Have you ever had a relationship end suddenly, unaware that your partner was unhappy? Have you looked in the mirror and wondered what happened to your health? You may have forgotten how long it has been since you last spoke to your family? It easy to lose sight of what is important. Life is busy, demanding and at times confusing. We can become lost, disconnected and forget what matters.

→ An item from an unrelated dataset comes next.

compound & symmetry & system & functional & remark & result & measured \\
\hline
monoclinic Sc4InAl2GaN8 & P2/m & - & r²SCAN0 & doubtful: it includes the strain energy of another functional's geometry & ΔE_mix vs. P2/m Sc4InAl3N8 and P2/m Sc4InGa3N8 0.304 meV atom⁻¹ & - \\
In2PSb & R-3m & (11-20) surface, 4.0 Å film & r2SCAN & - & electron work function 4.77 eV & - \\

Our ability to lose sight of the essential things in life is a common tendency in modern society. The importance of awareness in our lives was famously highlighted by renowned author David Foster Wallace. In a 2005 commencement speech to graduates of Kenyon College in the USA, Foster Wallace used the following scenario to convey his messages about life:
Two young fish are swimming along and come across and older fish who is swimming the other way. The older fish nods at the younger fish and turn towards them, saying “Morning boys, how’s the water?”. The two younger fish continue to swim on puzzled by what the older fish has said. Confused, one of the younger fish turns to the other and says “What the hell is water?!”.
The simple scenario presented by Foster Wallace offers incredible insights into life. It proposes that sometimes the most obvious and important things in life are right in front of us. Despite this knowledge being available, people often find that the most apparent and central realities are the hardest to see and discuss. While seeming simple, at times it is the total obvious that we neglect to speak about.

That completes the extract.